1984. A summer blessed with two months of solid sunshine in the west of Scotland. Or so it seems as I look back it through almost quarter of a century’s worth of rose tinted spectacles. But when I wasn’t outside pretending to be Robert Millar, Viv Richards, Kenny Dalglish or John McEnroe, I was in front of the TV glued to the action from Los Angeles.
The event that really had me gripped was the decathlon and the exploits of Daley Thompson, the athlete who inspired a generation of kids to batter the life out of their computer keyboards. Thompson was the world and Olympic champion, but he faced a titanic struggle with his German rival Jürgen Hingsen, eventually needing to break Hingsen’s world record to take gold.
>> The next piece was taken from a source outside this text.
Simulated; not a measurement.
{"reaction": "InCl(OiPr)2 → InCl(OiPr) + OiPr", "what": "Loss of OiPr from chlorodiisopropoxoindium as a radical, in the gas", "ligands": {"OiPr": "isopropoxo"}, "about": "Each species is calculated as one uncharged molecule in vacuum, in its lowest form found, whatever its form in a real solid, liquid or vapour. Molecules are chosen to fill series, and some have never been made.", "series": ["Loss of OiPr from MCl(OiPr)2 as a radical, in the gas", "Loss of X from InClX2 as a radical, in the gas", "Loss of OiPr from In(OiPr)2Z as a radical, in the gas", "Loss of OiPr from In(OiPr)ₙCl₃₋ₙ as a radical, in the gas"], "method": {"program": "The DFT code, in Gaussian basis sets, with all electrons and scalar relativity (X2C).", "structures": "Shapes, conformers and spins were searched with the learned potential OrbMol-v2. The lowest few of each spin were then relaxed in PBE0-D3(BJ), which also gave the harmonic vibrations. That used x2c-TZVPPall on C and H, and the energies' basis on other atoms.", "energies": "Single points on those structures, each with a search for lower electronic states, in x2c-TZVPPall (quadruple zeta from K on) with added diffuse functions, and with no counterpoise correction. Open shells are unrestricted, and so is a singlet where that lowers it. Each species has the spin that is lowest in ωB97M-V, which is the main method. ωB97M(2) is a double hybrid.", "CCSD(T)": "On restricted Hartree–Fock orbitals, in x2c-TZVPPall, plus MP2's change on going to x2c-QZVPPall with added diffuse functions. Hf to Hg instead have cc-pwCVTZ-PP and cc-pwCVQZ-PP, with core potentials. The valence is correlated, with any shells just under it, and the rest is frozen. It isn't extrapolated to a complete basis.", "thermal_terms": "An ideal gas at 1 bar, of rigid rotors with PBE0-D3(BJ)'s unscaled harmonic vibrations. The entropy of modes under about 100 cm⁻¹ is damped by Grimme's formula. Only one conformer counts, so entropies and free energies of floppy molecules are rough. All the methods share these terms, and the spin–orbit shift.", "charges_and_bond_orders": "Intrinsic charges and spin populations come from the DFT code's own form of intrinsic atomic orbitals, and bond orders are Wiberg–Mayer indices in similar orbitals.", "spin_orbit_coupling": "Its shift is that of self-consistent two-component PBE0, in a triple-zeta basis with spin–orbit core potentials on heavy atoms. A light degenerate radical has its first-order lowering instead, and a free F, Cl or Br atom has its hydride's shift plus that lowering (an atom's from the DFT code's built-in PBE atom)."}, "check_against_measurements": "This reaction counts as unchecked, as the check had too few cases like it. On 36 measured main-group bond enthalpies (nearly all to H, halogens or alkyls, and none of them to Ga or In), ωB97M-V is off by a mean of 10 kJ/mol (3.1%), and passes the marks that were set beforehand.", "check_of_the_search": "Of 139 random reactions that were searched again, with 2.5 times the effort and other random starts, 0 of 263 species and 2 of 32 saddles came out over 4 kJ/mol lower. The largest fall in a barrier was 41 kJ/mol (13%). The reaction enthalpies moved by a mean of 0.1 kJ/mol (0.04%). That leaves out 1 whose repeat hadn't ended.", "products_less_reactants": {"enthalpy_at_298_K_kJ_per_mol": {"ωB97M-V": 296.4, "PBE0-D3(BJ)": 274.3, "r²SCAN-D4": 269.9, "ωB97M(2)": 305.0, "CCSD(T)": 306.6}, "agreement": "The 5 values agree on its sign. They span 37 kJ/mol, or 12% of ωB97M-V's.", "its_parts_kJ_per_mol": {"ωB97M-V electronic energy": 307.0, "spin–orbit shift": 0.0, "PBE0-D3(BJ) zero-point energy": -11.1, "heating to 298 K": 0.5}, "PBE0-D3(BJ)_entropy_at_298_K_J_per_mol_K": 195, "ωB97M-V_Gibbs_energy_at_1_bar_kJ_per_mol": {"298 K": 238, "500 K": 196, "700 K": 154}, "D3(BJ)_dispersion's_part_of_PBE0's_value_kJ_per_mol": 14.0}, "the_broken_bond_in_PBE0-D3(BJ)": {"ligand": "OiPr", "distances_Å": {"In–O": 1.976}, "bond_order": 0.78, "relaxed_force_constant_N_per_m": 287, "ligand's_intrinsic_charge_e": -0.42, "ligand's_Bader_charge_e": -0.59, "electronic_energy_to_part_the_unrelaxed_fragments_kJ_per_mol": 293, "their_relaxation_afterwards_kJ_per_mol": {"the rest": -5, "the ligand": -5}}, "ceilings_on_the_rate": {"method": "A rough ceiling, as no path was searched: the equilibrium constant, times the rate at which the two products would rejoin if every collision of hard spheres 5 Å across did so, and at most kT/h. A barrier to rejoining, a change of spin or the need to line up makes the real rate lower, perhaps by powers of ten. It's the forward rate alone, in the high-pressure limit, so a small molecule at a reactor's pressure can be far slower, and a surface far faster. The rates aren't checked against measurements, and an error of 10 kJ/mol changes one 8-fold at 300 °C. The methods share their entropies, whose error can be tenfold too, and isn't in the spread.", "200 °C": {"log10_of_the_rate_per_s": {"ωB97M-V": -12.5, "PBE0-D3(BJ)": -10.1, "r²SCAN-D4": -9.6, "ωB97M(2)": -13.4, "CCSD(T)": -13.6}, "spread_across_methods_in_powers_of_ten": 4.0, "in_ωB97M-V": {"set_by": "the products' parting", "ΔH_kJ_per_mol": 295, "log10_of_the_prefactor_of_exp(−ΔH/RT)_per_s": 20.0}}, "300 °C": {"log10_of_the_rate_per_s": {"ωB97M-V": -6.7, "PBE0-D3(BJ)": -4.7, "r²SCAN-D4": -4.3, "ωB97M(2)": -7.5, "CCSD(T)": -7.7}, "spread_across_methods_in_powers_of_ten": 3.3, "in_ωB97M-V": {"set_by": "the products' parting", "ΔH_kJ_per_mol": 294, "log10_of_the_prefactor_of_exp(−ΔH/RT)_per_s": 20.0}}, "400 °C": {"log10_of_the_rate_per_s": {"ωB97M-V": -2.7, "PBE0-D3(BJ)": -1.0, "r²SCAN-D4": -0.6, "ωB97M(2)": -3.4, "CCSD(T)": -3.5}, "spread_across_methods_in_powers_of_ten": 2.8, "in_ωB97M-V": {"set_by": "the products' parting", "ΔH_kJ_per_mol": 293, "log10_of_the_prefactor_of_exp(−ΔH/RT)_per_s": 20.0}}}, "species": [{"species": "InCl(OiPr)2", "name": "chlorodiisopropoxoindium", "formula": "C6H14ClInO2", "spin": "singlet", "starts_relaxed": {"by the learned potential": 40, "by DFT, until clearly higher": 3}, "in_PBE0-D3(BJ)": {"bonds_to_the_centre": [{"ligand": "Cl", "count": 1, "distances_Å": {"In–Cl": 2.318}, "bond_order": 0.9, "relaxed_force_constant_N_per_m": 207, "ligand's_intrinsic_charge_e": -0.37}, {"ligand": "OiPr", "count": 2, "distances_Å": {"In–O": 1.976}, "bond_order": 0.78, "relaxed_force_constant_N_per_m": 287, "ligand's_intrinsic_charge_e": -0.42}], "angles_degrees": {"Cl–In–O": [116, 124], "O–In–O": [120]}, "centre's_charge_e": {"intrinsic": 1.2, "Bader": 1.75}, "dipole_moment_D": 2.37, "highest_filled_level_eV": -7.77, "orbital_gap_eV": 5.88, "zero_point_energy_kJ_per_mol": 516.0, "entropy_at_298_K_J_per_mol_K": 503, "strongest_harmonic_infrared_bands_[cm⁻¹,km/mol]": [[999, 167], [1159, 153], [1195, 128], [3110, 107], [3131, 77]], "atoms_Å": "In 0.000 0.000 0.000; Cl 1.719 -1.513 0.356; C 1.641 2.015 2.272; C 0.187 1.644 2.496; C 0.039 0.453 3.423; O -0.486 1.433 1.270; H 2.131 2.279 3.212; H 1.716 2.866 1.594; H 2.189 1.171 1.841; H -0.323 2.503 2.951; H 0.559 -0.419 3.013; H 0.470 0.660 4.405; H -1.015 0.203 3.556; C -3.183 0.555 -0.986; C -2.057 0.673 -1.994; C -1.567 2.103 -2.128; O -0.994 -0.209 -1.686; H -4.043 1.161 -1.278; H -3.508 -0.483 -0.897; H -2.852 0.909 -0.002; H -2.425 0.337 -2.972; H -1.216 2.476 -1.158; H -2.367 2.767 -2.463; H -0.748 2.159 -2.846"}}, {"species": "InCl(OiPr)", "name": "chloro(isopropoxo)indium", "formula": "C3H7ClInO", "spin": "doublet", "⟨S²⟩_in_ωB97M-V": 0.757, "starts_relaxed": {"by the learned potential": 32, "by DFT, until clearly higher": 3}, "in_PBE0-D3(BJ)": {"bonds_to_the_centre": [{"ligand": "Cl", "count": 1, "distances_Å": {"In–Cl": 2.362}, "bond_order": 0.93, "relaxed_force_constant_N_per_m": 172, "ligand's_intrinsic_charge_e": -0.38}, {"ligand": "OiPr", "count": 1, "distances_Å": {"In–O": 2.018}, "bond_order": 0.84, "relaxed_force_constant_N_per_m": 210, "ligand's_intrinsic_charge_e": -0.36}], "angles_degrees": {"Cl–In–O": [112]}, "centre's_charge_e": {"intrinsic": 0.74, "Bader": 1.12}, "centre's_intrinsic_spin_population": 0.6, "dipole_moment_D": 3.93, "highest_filled_level_eV": -6.54, "orbital_gap_eV": 2.66, "zero_point_energy_kJ_per_mol": 256.9, "entropy_at_298_K_J_per_mol_K": 399, "strongest_harmonic_infrared_bands_[cm⁻¹,km/mol]": [[328, 68], [999, 38], [1197, 87], [1332, 62], [3106, 75]], "atoms_Å": "In 0.000 0.000 0.000; Cl -1.505 1.625 0.823; C 0.262 -2.763 -2.164; C -0.229 -2.944 -0.739; C 0.881 -3.395 0.192; O -0.879 -1.797 -0.261; H -0.551 -2.426 -2.808; H 1.062 -2.013 -2.193; H 0.664 -3.694 -2.569; H -1.006 -3.723 -0.744; H 0.505 -3.503 1.210; H 1.690 -2.655 0.198; H 1.306 -4.349 -0.126"}}, {"species": "OiPr", "name": "isopropoxyl radical", "formula": "C3H7O", "smiles": "CC(C)[O]", "spin": "doublet", "⟨S²⟩_in_ωB97M-V": 0.754}], "run_times": ["search over shapes, conformers and spins, with the learned potential OrbMol-v2, 3 runs (11 to 24 atoms): 14 to 126 s each on 4 vCPUs (AMD EPYC).", "PBE0-D3(BJ) relaxations and vibrations, in the DFT code (24 atoms): 295 s on 16 vCPUs (AMD EPYC).", "single points in four functionals, with PBE0's charges and bond orders, in the DFT code (24 atoms): 120 s on 16 vCPUs (AMD EPYC).", "PBE0-D3(BJ) relaxations and vibrations, in the DFT code (13 atoms): 218 s on 8 vCPUs (AMD EPYC).", "single points in four functionals, with PBE0's charges and bond orders, in the DFT code (13 atoms): 67 s on 8 vCPUs (AMD EPYC).", "PBE0-D3(BJ) relaxations and vibrations, in the DFT code (11 atoms): 35 s on 4 vCPUs (AMD EPYC).", "single points in four functionals, with PBE0's charges and bond orders, in the DFT code (11 atoms): 49 s on 4 vCPUs (AMD EPYC).", "PBE0 single points without and with spin–orbit coupling, in the DFT code (24 atoms): 26 s on 8 vCPUs (AMD EPYC).", "CCSD(T) in a triple-zeta basis, and MP2 in a quadruple-zeta one, in the DFT code (24 atoms): 32 s on one H200.", "PBE0 single points without and with spin–orbit coupling, in the DFT code, 2 runs (11 to 13 atoms): 33 to 111 s each on 4 vCPUs (AMD EPYC).", "CCSD(T) in a triple-zeta basis, and MP2 in a quadruple-zeta one, in the DFT code (13 atoms): 559 s on 16 vCPUs (AMD EPYC).", "CCSD(T) in a triple-zeta basis, and MP2 in a quadruple-zeta one, in the DFT code (11 atoms): 95 s on 8 vCPUs (AMD EPYC).", "PBE0-D3(BJ) single points of the two unrelaxed fragments, in the DFT code (13 atoms): 13 s on 8 vCPUs (AMD EPYC)."]}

I think the fact that competition involves ten disciplines over two days, with competitors often battling with injuries, gives the decathlon a sense of narrative that is often missing from other track and field events. The fact that it was Great Britain versus Germany probably helped as well.
The single moment that sticks in my mind, though, happened in the women’s 3000m race. Zola Budd was the new golden girl of British athletics: a world-record breaker at only 17 who ran in bare feet. That she had been imported from South Africa, a country that was banned from international sporting competition because of apartheid, only added to the hype that surrounded her. As things turned out, the final of the 3000m was completely over-shadowed by one incident when Budd bumped into American world champion Mary Decker, sending sprawling to the ground. The home crowd turned against Budd, booing her for the remainder of the race: she eventually faded to seventh place.
Kudos to anyone that remembers who won the race without looking it up.